Brief: An identical copy of the listing below is all the answer should contain.

Given data:
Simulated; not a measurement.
{"formula": "SrReO4Cl", "space_group": "C2/m", "property": "electric field gradients and quadrupole couplings", "method": {"name": "r²SCAN", "program": "dft", "known_error": "In our tests on 74 crystals, 83 quadrupole couplings of various elements lay typically 10% from the measured ones, and within 25% four times in five, though small ones can be far off."}, "notes": ["The gradients are for atoms at rest. Vzz is the tensor's principal value of largest size. A coupling is the size of eQVzz/h, for the isotope's tabulated quadrupole moment Q (Stone, IAEA, INDC(NDS)-0833, 2021). A site's number counts its element's sites in the structure's order. The gradients are calculated with harder PAW data than usual, which can change the gradients at elements other than Re by about a tenth.", "Spin–orbit coupling is left out, which can move the gradients at and beside Re. In our tests it moved some heavy elements' by next to nothing, and Bi's in Bi₂Se₃ by over half.", "The remaining notes are on the crystal's structure and ground state.", "The gap in r²SCAN is typically 20 to 30% too narrow, by our tests."], "caution": "The crystal's structure or ground state is in some doubt; see the notes after the results.", "values": {"sites": {"Sr": {"Vzz_1e21_V_per_m2": -2.85, "asymmetry": 0.34, "isotope": "87Sr", "quadrupole_coupling_size_MHz": 21.0, "highest_NQR_line_MHz": 3.47}, "Re": {"Vzz_1e21_V_per_m2": -6.26, "asymmetry": 0.68, "Vzz_axis": "at 14° to its shortest bond (to O)", "isotope": "187Re", "quadrupole_coupling_size_MHz": 294, "highest_NQR_line_MHz": 81.9}, "O1": {"Vzz_1e21_V_per_m2": 2.64, "asymmetry": 0.45, "isotope": "17O", "quadrupole_coupling_size_MHz": 1.63, "highest_NQR_line_MHz": 0.472}, "O2": {"Vzz_1e21_V_per_m2": 3.04, "asymmetry": 0.35, "isotope": "17O", "quadrupole_coupling_size_MHz": 1.88, "highest_NQR_line_MHz": 0.553}, "O3": {"Vzz_1e21_V_per_m2": 3.45, "asymmetry": 0.49, "isotope": "17O", "quadrupole_coupling_size_MHz": 2.14, "highest_NQR_line_MHz": 0.614}, "Cl": {"Vzz_1e21_V_per_m2": 1.73, "asymmetry": 0.18, "isotope": "35Cl", "quadrupole_coupling_size_MHz": 3.42, "highest_NQR_line_MHz": 1.72}}}, "structure": {"cell": {"a": 10.59, "b": 7.813, "c": 7.271, "beta": 105.71}, "sites": [["Sr", "4i", 0.2109, 0, 0.1275], ["Re", "4i", 0.3653, 0, 0.7402], ["O", "4i", 0.3008, 0, 0.4965], ["O", "4i", 0.466, 0, 0.2077], ["O", "8j", 0.185, 0.3219, 0.156], ["Cl", "4i", 0.0256, 0, 0.7604]], "relaxed_in": "r²SCAN", "starting_structure": "a calculated one, made by putting other elements into a structure from the Materials Project or the Crystallography Open Database and relaxing it with the learned potential PET-OMat"}, "ground_state": {"method": "r²SCAN", "program": "dft", "energy_above_hull_meV_per_atom": 40, "magnetic_order": "none"}, "notes_on_the_results": {"notes": ["By Löwdin's projections, Re's d orbitals hold 4.56 electrons, and dxy + dx²−y² − (dxz + dyz)/2 − dz² is −0.02, with z along the axis of Vzz. These counts move charge from anions to cations, so they compare only between sites with like neighbours, and to about 0.03 electron. A positive imbalance makes Vzz more positive, but uneven p orbitals, which aren't counted, often outweigh it.", "The remaining notes are on the crystal's structure and ground state.", "The crystal lies 40 meV per atom above another structure of this formula, one built by analogy with a form of PbReO₄Cl, in space group Pmn2_1."]}, "run_times": {"this_property": ["r²SCAN single point with electric field gradients (14 atoms, 144 k-points, 800 eV cutoff): 26 s on 16 vCPUs (Intel Xeon).", "r²SCAN single point (14 atoms, 144 k-points): 11 s on 16 vCPUs (Intel Xeon).", "Together these used 9.9 vCPU-minutes."]}}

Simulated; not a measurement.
{"formula": "Nb6PdAu", "space_group": "Cmmm", "property": "plasma frequency and Fermi velocity", "method": {"name": "r²SCAN", "program": "The DFT code and BoltzTraP2 26.3.1", "known_error": "In our tests on 28 metals, its plasma frequencies missed the measured ones by 13% in the median and were mostly too high, most of all in the magnets Fe and FeSn, at 1.7 and 2.6 times the measured."}, "notes": ["BoltzTraP2 interpolated the bands from 1700 irreducible k-points. The sums over the Fermi surface are at 300 K, without spin–orbit coupling. The plasma frequency is Drude's, unscreened. All electrons are taken to have one mean free path λ, which isn't calculated. Correlations that make electrons heavier are left out."], "structure": {"cell": {"a": 6.9, "b": 8.996, "c": 4.489}, "sites": [["Nb", "4e", 0.25, 0.25, 0], ["Nb", "4h", 0.242, 0, 0.5], ["Nb", "4j", 0, 0.2522, 0.5], ["Pd", "2a", 0, 0, 0], ["Au", "2b", 0.5, 0, 0]], "relaxed_in": "r²SCAN", "starting_structure": "a calculated one from the Alexandria database"}, "values": {"plasma_frequency_eV": 4.66, "rms_fermi_velocity_1e5_m_per_s": 4.14, "resistivity_times_mean_free_path_1e-16_ohm_m2": 10.3, "lowest_plasma_frequency_eV": 4.55, "highest_plasma_frequency_eV": 4.73, "resistivity_times_mean_free_path_along_best_axis_1e-16_ohm_m2": 10.1, "resistivity_times_mean_free_path_along_worst_axis_1e-16_ohm_m2": 10.5}, "ground_state": {"method": "r²SCAN", "program": "dft", "energy_above_hull_meV_per_atom": 87, "magnetic_order": "none"}, "notes_on_the_results": {"notes": ["The plasma frequency is 4.73 eV along b, 4.69 along c and 4.55 along a, with a root mean square of 4.66. On their own k-mesh, these sums have 0.84 states per eV and atom at the Fermi level.", "The resistivity times λ is 10.1 × 10⁻¹⁶ Ω m² along b, 10.4 along c and 10.5 along a, with a harmonic mean of 10.3.", "The remaining notes are on the crystal's structure and ground state.", "Another structure of this formula, one built by analogy with a form of Nb₆PtAu, in space group Pm-3, lies 68 meV per atom below the crystal."]}, "run_times": {"this_property": ["r²SCAN single point with band energies (8 atoms, 288 k-points, bands at 97 k-points): 23 s on 4 vCPUs (Intel Xeon).", "r²SCAN single point with band energies, 7 runs (8 atoms, 288 k-points): from 9 s (bands at 320 k-points) to 29 s (bands at 850 k-points) on 16 vCPUs, summing to 2.3 min.", "BoltzTraP2, band interpolation and Boltzmann transport, 4 runs (8 atoms, 10 bands): from 6 s (97 irreducible k-points) to 27 s (1,700 irreducible k-points) on 4 vCPUs (AMD EPYC), summing to 50 s.", "Together these used 42 vCPU-minutes."]}}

Output for this exercise:
Simulated; not a measurement.
{"formula": "SrReO4Cl", "space_group": "C2/m", "property": "electric field gradients and quadrupole couplings", "method": {"name": "r²SCAN", "program": "dft", "known_error": "In our tests on 74 crystals, 83 quadrupole couplings of various elements lay typically 10% from the measured ones, and within 25% four times in five, though small ones can be far off."}, "notes": ["The gradients are for atoms at rest. Vzz is the tensor's principal value of largest size. A coupling is the size of eQVzz/h, for the isotope's tabulated quadrupole moment Q (Stone, IAEA, INDC(NDS)-0833, 2021). A site's number counts its element's sites in the structure's order. The gradients are calculated with harder PAW data than usual, which can change the gradients at elements other than Re by about a tenth.", "Spin–orbit coupling is left out, which can move the gradients at and beside Re. In our tests it moved some heavy elements' by next to nothing, and Bi's in Bi₂Se₃ by over half.", "The remaining notes are on the crystal's structure and ground state.", "The gap in r²SCAN is typically 20 to 30% too narrow, by our tests."], "caution": "The crystal's structure or ground state is in some doubt; see the notes after the results.", "values": {"sites": {"Sr": {"Vzz_1e21_V_per_m2": -2.85, "asymmetry": 0.34, "isotope": "87Sr", "quadrupole_coupling_size_MHz": 21.0, "highest_NQR_line_MHz": 3.47}, "Re": {"Vzz_1e21_V_per_m2": -6.26, "asymmetry": 0.68, "Vzz_axis": "at 14° to its shortest bond (to O)", "isotope": "187Re", "quadrupole_coupling_size_MHz": 294, "highest_NQR_line_MHz": 81.9}, "O1": {"Vzz_1e21_V_per_m2": 2.64, "asymmetry": 0.45, "isotope": "17O", "quadrupole_coupling_size_MHz": 1.63, "highest_NQR_line_MHz": 0.472}, "O2": {"Vzz_1e21_V_per_m2": 3.04, "asymmetry": 0.35, "isotope": "17O", "quadrupole_coupling_size_MHz": 1.88, "highest_NQR_line_MHz": 0.553}, "O3": {"Vzz_1e21_V_per_m2": 3.45, "asymmetry": 0.49, "isotope": "17O", "quadrupole_coupling_size_MHz": 2.14, "highest_NQR_line_MHz": 0.614}, "Cl": {"Vzz_1e21_V_per_m2": 1.73, "asymmetry": 0.18, "isotope": "35Cl", "quadrupole_coupling_size_MHz": 3.42, "highest_NQR_line_MHz": 1.72}}}, "structure": {"cell": {"a": 10.59, "b": 7.813, "c": 7.271, "beta": 105.71}, "sites": [["Sr", "4i", 0.2109, 0, 0.1275], ["Re", "4i", 0.3653, 0, 0.7402], ["O", "4i", 0.3008, 0, 0.4965], ["O", "4i", 0.466, 0, 0.2077], ["O", "8j", 0.185, 0.3219, 0.156], ["Cl", "4i", 0.0256, 0, 0.7604]], "relaxed_in": "r²SCAN", "starting_structure": "a calculated one, made by putting other elements into a structure from the Materials Project or the Crystallography Open Database and relaxing it with the learned potential PET-OMat"}, "ground_state": {"method": "r²SCAN", "program": "dft", "energy_above_hull_meV_per_atom": 40, "magnetic_order": "none"}, "notes_on_the_results": {"notes": ["By Löwdin's projections, Re's d orbitals hold 4.56 electrons, and dxy + dx²−y² − (dxz + dyz)/2 − dz² is −0.02, with z along the axis of Vzz. These counts move charge from anions to cations, so they compare only between sites with like neighbours, and to about 0.03 electron. A positive imbalance makes Vzz more positive, but uneven p orbitals, which aren't counted, often outweigh it.", "The remaining notes are on the crystal's structure and ground state.", "The crystal lies 40 meV per atom above another structure of this formula, one built by analogy with a form of PbReO₄Cl, in space group Pmn2_1."]}, "run_times": {"this_property": ["r²SCAN single point with electric field gradients (14 atoms, 144 k-points, 800 eV cutoff): 26 s on 16 vCPUs (Intel Xeon).", "r²SCAN single point (14 atoms, 144 k-points): 11 s on 16 vCPUs (Intel Xeon).", "Together these used 9.9 vCPU-minutes."]}}

Simulated; not a measurement.
{"formula": "Nb6PdAu", "space_group": "Cmmm", "property": "plasma frequency and Fermi velocity", "method": {"name": "r²SCAN", "program": "The DFT code and BoltzTraP2 26.3.1", "known_error": "In our tests on 28 metals, its plasma frequencies missed the measured ones by 13% in the median and were mostly too high, most of all in the magnets Fe and FeSn, at 1.7 and 2.6 times the measured."}, "notes": ["BoltzTraP2 interpolated the bands from 1700 irreducible k-points. The sums over the Fermi surface are at 300 K, without spin–orbit coupling. The plasma frequency is Drude's, unscreened. All electrons are taken to have one mean free path λ, which isn't calculated. Correlations that make electrons heavier are left out."], "structure": {"cell": {"a": 6.9, "b": 8.996, "c": 4.489}, "sites": [["Nb", "4e", 0.25, 0.25, 0], ["Nb", "4h", 0.242, 0, 0.5], ["Nb", "4j", 0, 0.2522, 0.5], ["Pd", "2a", 0, 0, 0], ["Au", "2b", 0.5, 0, 0]], "relaxed_in": "r²SCAN", "starting_structure": "a calculated one from the Alexandria database"}, "values": {"plasma_frequency_eV": 4.66, "rms_fermi_velocity_1e5_m_per_s": 4.14, "resistivity_times_mean_free_path_1e-16_ohm_m2": 10.3, "lowest_plasma_frequency_eV": 4.55, "highest_plasma_frequency_eV": 4.73, "resistivity_times_mean_free_path_along_best_axis_1e-16_ohm_m2": 10.1, "resistivity_times_mean_free_path_along_worst_axis_1e-16_ohm_m2": 10.5}, "ground_state": {"method": "r²SCAN", "program": "dft", "energy_above_hull_meV_per_atom": 87, "magnetic_order": "none"}, "notes_on_the_results": {"notes": ["The plasma frequency is 4.73 eV along b, 4.69 along c and 4.55 along a, with a root mean square of 4.66. On their own k-mesh, these sums have 0.84 states per eV and atom at the Fermi level.", "The resistivity times λ is 10.1 × 10⁻¹⁶ Ω m² along b, 10.4 along c and 10.5 along a, with a harmonic mean of 10.3.", "The remaining notes are on the crystal's structure and ground state.", "Another structure of this formula, one built by analogy with a form of Nb₆PtAu, in space group Pm-3, lies 68 meV per atom below the crystal."]}, "run_times": {"this_property": ["r²SCAN single point with band energies (8 atoms, 288 k-points, bands at 97 k-points): 23 s on 4 vCPUs (Intel Xeon).", "r²SCAN single point with band energies, 7 runs (8 atoms, 288 k-points): from 9 s (bands at 320 k-points) to 29 s (bands at 850 k-points) on 16 vCPUs, summing to 2.3 min.", "BoltzTraP2, band interpolation and Boltzmann transport, 4 runs (8 atoms, 10 bands): from 6 s (97 irreducible k-points) to 27 s (1,700 irreducible k-points) on 4 vCPUs (AMD EPYC), summing to 50 s.", "Together these used 42 vCPU-minutes."]}}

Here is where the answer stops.